When we do anything in Key Vaults, it generates logs. These are some of the Operations that happen, but by no means an exhaustive list.
The two fields that we can use to alert on Certificate expiration and Secret expiration are “CertificateNearExpiryEventGridNotification” and “SecretNearExpiryEventGridNotification”
What is interesting is when you do CertificateImport, you get two fields that show the Cert issue date and expiration date in UTC time. Why this is interesting will be clear in just a few sentences.
Take note of these two fields, certificateProperties_nbf_t and certificateProperties_exp_t. As noted they’re currently in UTC time.
However, when we get events with “CertificateNearExpiryEventGridNotification” those fields are no longer in UTC time.
Those fields are no longer in UTC time. This was quite confusing to me and to my customer whom I was working on this for. I informed our customer that we could still alert on this at scale from Azure Monitor, but he really wanted to know how many days till expiration. So I kept at it. My friend for years and now fellow CSA Jim Reid correctly pointed out that this was the expiration date. However, I still looked at it and said nah, all times in Azure are in UTC. As we’ve been taught and told for years now. So I reached out to the Product Group (PG), who informed me that this is indeed the expiration date, but that it is in Unix time. (*stares blankly*) So I meandered over to our docs and found we actually have an entire scalar function called unixtime_seconds_todatetime().
So I plugged the function into a query and voila.
Alert and Query
With everything set I can now provide both the issue date, expiration date and calculate how many days till expire with datetime_diff().
For Certificate Expiration this is the query I came up with.
AzureDiagnostics | where OperationName =~ 'CertificateNearExpiryEventGridNotification' | extend CertExpire = unixtime_seconds_todatetime(eventGridEventProperties_data_EXP_d), CertIssue = unixtime_seconds_todatetime(eventGridEventProperties_data_NBF_d) | extend DaysTillExpire = datetime_diff("Day", CertExpire, now()) | project ResourceId, CertName = eventGridEventProperties_subject_s, DaysTillExpire, CertExpire, CertIssue
For our Alert we can set our conditions like this. Including the Dimension values for CertName(change cert name to secret name for secret alert) and DaysTill Expire. With an evaluation window of whatever you like. Though I think 1 day is sufficient and will save a tiny fractional amount on cost.
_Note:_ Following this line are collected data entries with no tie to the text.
Machine-learning estimates for known or invented materials (not first-principles results).

crystal; symmetry; case; method; remark; result
Cu3AgP8; P21; (001) surface, from the bulk band edges; ML-r2SCAN+rVV10; -; ionization potential (IP) 4.90 eV
Cu₃Au₄Zn; P4/mmm, No. 123; -; ML-r2SCAN; -; enthalpy of formation -0.09 eV atom⁻¹
Ra₂AuInO₄(001) surface; P4/mmm, No. 123; from the bulk band edges; ML-r2SCAN; -; ionization potential (IP) 3.00 eV
K₃OI(100) [Pm3̄m]/In₂O₃(0001) [R3̄c] heterostructure, fit 2; -; -; ML-r2SCAN+rVV10 with HSE06 band edges; -; valence band lineup (K₃OI measured from In₂O₃) 1.90 eV
Sr₂SiS₈O₂₈; P2₁/c, No. 14; at T = 300 K; ML-r2SCAN; -; lattice contribution to thermal conductivity in the isotopically pure limit 0.84 W/(m K)
InAs/In₀.₄₃₇₅Al₀.₅₆₂₅As₀.₆₂₅P₀.₃₇₅ heterojunction, strained to Ge (110); -; -; ML-HSE06 with spin–orbit coupling; this method failed a lab check; valence band lineup (InAs measured from In₀.₄₃₇₅Al₀.₅₆₂₅As₀.₆₂₅P₀.₃₇₅) 0.74 eV
Mg2GaPN4; Pmn21; Al on Mg's site; ML-HSE06; further charges may be stable; (0/+) CTL above the VBM 4.03 eV
amorphous SiO₂ covered by Hf₃Y; -; -; ML-r2SCAN; "a learned potential made the glass; this method failed a lab check"; effective work function 3.34 eV
Hf₃Ni₅; Cmcm, No. 63; -; ML-PBEsol; -; electron-phonon resistivity at 300 K 49 μΩ cm
Mn₂Zn₇Sn₂Au₅(213̄1) surface; R3̄, No. 148; -; ML-r2SCAN; -; electron work function 4.38 eV
a-Se₀.₄₃Ge₀.₃₂Y₀.₂₅; -; -; ML-r2SCAN; a learned potential made the glass; total dielectric constant (electronic + ionic) 21.7
WAs2Te2O10; C2/c; (100) surface, from the bulk band edges; ML-r2SCAN; -; ionization potential (IP) 6.88 eV
Ca2K4Zn3Al; P-4m2; -; ML-r2SCAN; -; predicted bandgap energy 0.00 eV
GaAsSb (Sb fraction 0.375)/Al₀.₂₅Ga₀.₇₅As₀.₀₆₂₅Sb₀.₉₃₇₅ heterojunction, strained to InAs (001); -; -; ML-HSE06 with spin–orbit coupling; this method failed a lab check; valence band lineup (GaAs₀.₆₂₅Sb₀.₃₇₅ measured from Al₀.₂₅Ga₀.₇₅As₀.₀₆₂₅Sb₀.₉₃₇₅) 0.02 eV
amorphous 80.4SiO2-16.5MgO-3.1Ta2O5 (mol%); -; -; ML-r2SCAN; a learned potential made the glass; ΔE_form -2.91 eV atom⁻¹
HfSiO₄(110) [I4₁/amd] contacted by TiW(110) [Fd3̄m] [bcc (110)]; -; -; ML-r2SCAN+rVV10 with HSE06 band edges; this method failed a lab check; Schottky barrier height for electrons 2.10 eV
BaAg2F6; P-1; (011) surface, from the bulk band edges; ML-r2SCAN+rVV10; -; ionization potential (IP) 7.39 eV
single-layer SnS on an Ir(100) electrode; -; -; ML-r2SCAN+rVV10; -; unrelaxed separation energy per unit area 2.86 J m-2
K₃AuO(110) [Pm3̄m]/PtSn₂(110) [Fm3̄m] interface; -; -; ML-r2SCAN+rVV10; this method failed a lab check; separation work 0.55 J m-2
BiNO₄; C2/m, No. 12; -; ML-r2SCAN+U; -; conduction-band effective mass 1.21 m_0
GeV3O9; P-1; -; ML-r2SCAN+U; -; conduction-band effective mass 3.2 m_0
Y₂AsSe; I4₁/amd, No. 141; -; ML-r2SCAN; -; enthalpy of formation -1.99 eV atom⁻¹
Sc₂SeSCl₂(010) surface; P2/c, No. 13; -; ML-r2SCAN+D4; -; ionization potential (IP) 6.69 eV
Fm-3m Al(111) on Ccce AuSn4(010); -; -; ML-r2SCAN+rVV10; this method failed a lab check; separation work 1.19 J m-2
Fm-3m Fe3Al(100) on Ibam SiSe2(110); -; -; ML-r2SCAN+rVV10 with HSE06 band edges; this method failed a lab check; Schottky barrier height for electrons 0.86 eV
a-Sn₀.₇₇Si₀.₁₄Ga₀.₀₉O₁.₉₆; -; -; ML-r2SCAN+rVV10; a learned potential made the glass; elastic modulus (E) 115 GPa
HZn₃Ni₃Pr(P₂O₇)₄; P1, No. 1; -; ML-r2SCAN+U; -; shear modulus of elasticity 50 GPa
Cs₄Lu₄BeIn₆P₁₂; I4₁/acd, No. 142; -; ML-r2SCAN+rVV10; -; effective hole mass 0.89 m_0
Sn₂Ge₂Te₃; R3̄m, No. 166; -; ML-r2SCAN; -; plasma energy 2.05 eV
Ba₂SrTeO₆; Fm3̄m, No. 225; H at the O position; ML-HSE06; further charges may be stable; (0/+) CTL above the VBM 3.62 eV
Tl₂S (dithallium sulfide); P6₃/mmc, No. 194; (101̄0)-oriented surface; ML-r2SCAN; -; surface energy γ 0.12 J m-2
Ba2CuGe2O7; P-421m; (201) surface; ML-r2SCAN; -; surface energy γ 0.77 J m-2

For Secret expiration just changed a few field names along with the operation name
AzureDiagnostics | where OperationName =~ 'SecretNearExpiryEventGridNotification' | extend SecretExpire = unixtime_seconds_todatetime(eventGridEventProperties_data_EXP_d), SecretIssue = unixtime_seconds_todatetime(eventGridEventProperties_data_NBF_d) | extend DaysTillExpire = datetime_diff("Day", SecretExpire, now()) | project ResourceId, SecretName = eventGridEventProperties_subject_s, DaysTillExpire, SecretExpire, SecretIssue
and our fired alert looks like this, with our included Dimension values.
With our Azure Monitor Action Groups we can simultaneously send an Email/SMS/Push. As well as with send to a LogicApp, Azure Function, Azure Automation Runbook, Event Hub, Webhook and Secure Webhook.
One last note, we can also alert on actual expired Secrets and Certs with the operation name(s): CertificateExpiredEventGridNotification, SecretExpiredEventGridNotification.
Now with the power of Azure Monitor, Log Analytics and Azure Policy we can now configure at scale notifications. As well as actions for our Key Vault Secret and Certificate expiry. While also centralizing our logging data for both auditing and reporting purposes.